Durkheim: Perspective and key findings?
Functionalist
-Main function of education is to transmit and teach shared norms and values and build social solidarity.
-This is achieved through lessons such as history which help students see themselves as part of a bigger society.
-Teaches children specialised skills for work
Bowles and Gintis: Perspective and key findings?
Marxist
-Correspondence principle - There is a correspondence or similarity between work and school - hierarchy, uniform, tasks are boring etc.
-Education creates an obedient workforce to serve capitalism, This is done through the way schooling is structured and the hidden curriculum
-Meritocracy is a myth
Willis: Perspective and key findings?
Marxist
-Studied the lads - an anti-school subculture - for two years
-Found they were not obedient but their subculture was similar to WC workplaces
Ball: Key findings?
-Examined the way a mixed comprehensive school was organised - banding.
-Working class students more likely to be in lower bands
-Teachers had different expectations of different bands - i.e. top band students were encouraged, were viewed as well-behaved and hard working. Lower bands were steered towards more practical subjects and were labelled as low ability.
-Mixed ability classes were introduced which reduced this but labelling still happened
Ball, Bowe and Gewirtz: Key findings?
-Parental choice and competition has increased inequalities in education
-Middle class parents have more choice - greater cultural capital and material advantage.

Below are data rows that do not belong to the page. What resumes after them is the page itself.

PBEsol predicts that the (1 1 0) facet of Al₂Cu intermetallic in Pmmm, No. 47 (thickness t = 4.3 Å) has a mean NN distance of 2.648 angstrom, a slab thickness d between the centres of the outermost atoms of 2.408 angstrom and a shortest interatomic distance of 2.607 angstrom.

PBE+D3(BJ) predicts that a neutral Bi vacancy defect (site 1 of 2) in sodium silver bismuth sulfide Na₂AgBi₃S₆ in P1̄, No. 2 (24-atom supercell) (remark: doubtful: the moment doesn't fit the electron count, so bands are partly filled on this k-mesh) has a total spin magnetic moment of the cell of 0.684 Bohr magnetons and a maximum atom-resolved spin moment of 0.158 Bohr magnetons.

In experiments on Fe (Im-3m), the ordered moment is 2.2 μB (for Fe, polarized neutron diffraction). optB88-vdW predicts that bcc Fe in Im-3m has a density of electronic states g(E) within roughly 0.4 eV on either side of the Fermi level of 0.978 states/eV per atom, a degree of spin polarisation around EF of 31.52 % and a maximum atom-resolved spin moment of 2.055 Bohr magnetons.

PBE gives a neutral Cu interstitial in Al2S3 in Cc (30-atom cell, S-rich) a formation enthalpy of 1.9 eV.

In the lab, TiFeO3 (R-3) shows a volume of 10.53 Å³/atom (diffraction). PBEsol gives ilmenite TiFeO₃ an atomic volume of 10 A^3/atom.

LDA predicts that a neutral In vacancy defect in L12 La₃In in Pm3̄m, No. 221 (32-atom supercell) has a density of electronic states g(E) within roughly 0.4 eV on either side of the Fermi level of 1.287 states/eV per atom.

HSE06 gives ordered In₀.₂₅Ga₀.₅Al₀.₂₅Sb in R3m, No. 160 a calculated bandgap energy of 0.6 eV.

r2SCAN predicts that the zinc-blende boron phosphide(1 1 0) surface in F4̄3m, No. 216 (thickness t = 11.2 Å) (remark: doubtful: it includes the strain energy of another functional's geometry) has a surface energy σ of 2.1 J/m^2.

HSEsol predicts that the ordered HgSe₀.₅Te₀.₅(112̄0) surface in R3m, No. 160 (thickness t = 11.2 Å) has a calculated Eg (direct) of 0.887 eV.

PBEsol predicts that a Cd dopant on an Ag site in strontium platinum silver arsenide Sr₂PtAgAs₂ in P6̄m2, No. 187 (site fraction 1/4) has a lattice constant a of 4.363 angstrom, a length of lattice vector c of 8.718 angstrom, an average distance from the dopant site to its 3 nearest neighbors of 2.551 angstrom and a volume change per atom of 0.842 %.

-Schools focus on image and results and compete with one another through results, facilities, etc.
Halsey, Heath and Ridge: Key findings?
-Examined social class origins and educational destinations of a large survey of 8000 men
-Respondents social class based on father’s occupation and divided into 3 types: service, intermediate, working
-Service class boy 11 times more likely to go to university than working class
What is the Formal Curriculum?
The timetabled subjects taught in schools, such as English, Maths, Religious Studies and Spanish. This is called direct learning and refers to the formal things that you learn (for example in a GCSE course).
What is the Hidden curriculum?
Things learned indirectly in school that are not formally taught, such as valuing punctuality, or conformity and obedience. Occurs through things like assemblies, tutor periods, the attitudes and behaviours of staff in school.
Define Labelling
The process of attaching a label, characteristic or definition to individuals or groups. For example, labelling a middle class student as someone who is clever/bright. This leads to a Self-Fulfilling prophecy (Becker 1963).
What is a Self-fulfilling prophecy?
This occurs when a person who has been labelled comes to fit the image people have of them; i.e. the prediction becomes true.
Define Meritocracy
A system in which individuals achievements are based on their own talents and efforts rather than their social origins and backgrounds. Functionalists would agree with this.
What is Material Deprivation?
Refers to the inability of individuals or households to afford the goods and activities that are typical in a society at a given point in time.
What are teacher expectations?
Assumptions that teachers make about students’ future academic achievements based on their knowledge of students’ current performance.
What is Streaming?
Dividing students into different groups or bands based on a general assessment of their ability rather than their performance in a particular subject.
What are League tables?
League tables measure school performance data. This is statistical information showing how well pupils in England have done in public examinations taken at key points during their school careers. They are available for all members of the public to see.
What is Marketisation?
An attempt to improve education standards and opportunities by making schools and colleges compete for students in an ‘education market’.
What is Home schooling?
Teaching children at home rather than at school, usually by parents or private tutors.
What is De-schooling?
The idea that the education system as it is currently organised should be abolished (stopped/eliminated).
What is the Gendered Curriculum?
A curriculum in which some subjects (including high status subjects such as maths and science) are associated with masculinity) and others (such as languages and humanities) are associated with femininity.
What is the Ethnocentric curriculum?
The curriculum is seen as judging things in a biased way from the point of view of one culture. For example, the National Curriculum may value white, Western literature, art, history etc.
What is an Anti-school subculture?
A school-based group of students who resist the school, its teachers and their authority and openly challenge the school rules.
What is a Counter-school subculture?
A group within a school that rejects the values and norms of the school and replaces them with anti-school values and norms. Willis demonstrated this in his study of working-class lads in his study called ‘Learning to Labour’ (1977).
What is the Correspondence principle?
Bowles and Gintis’ (Marists) term used to describe the way that school mirrors the workplace e.g in terms of hierarchy, uniform etc.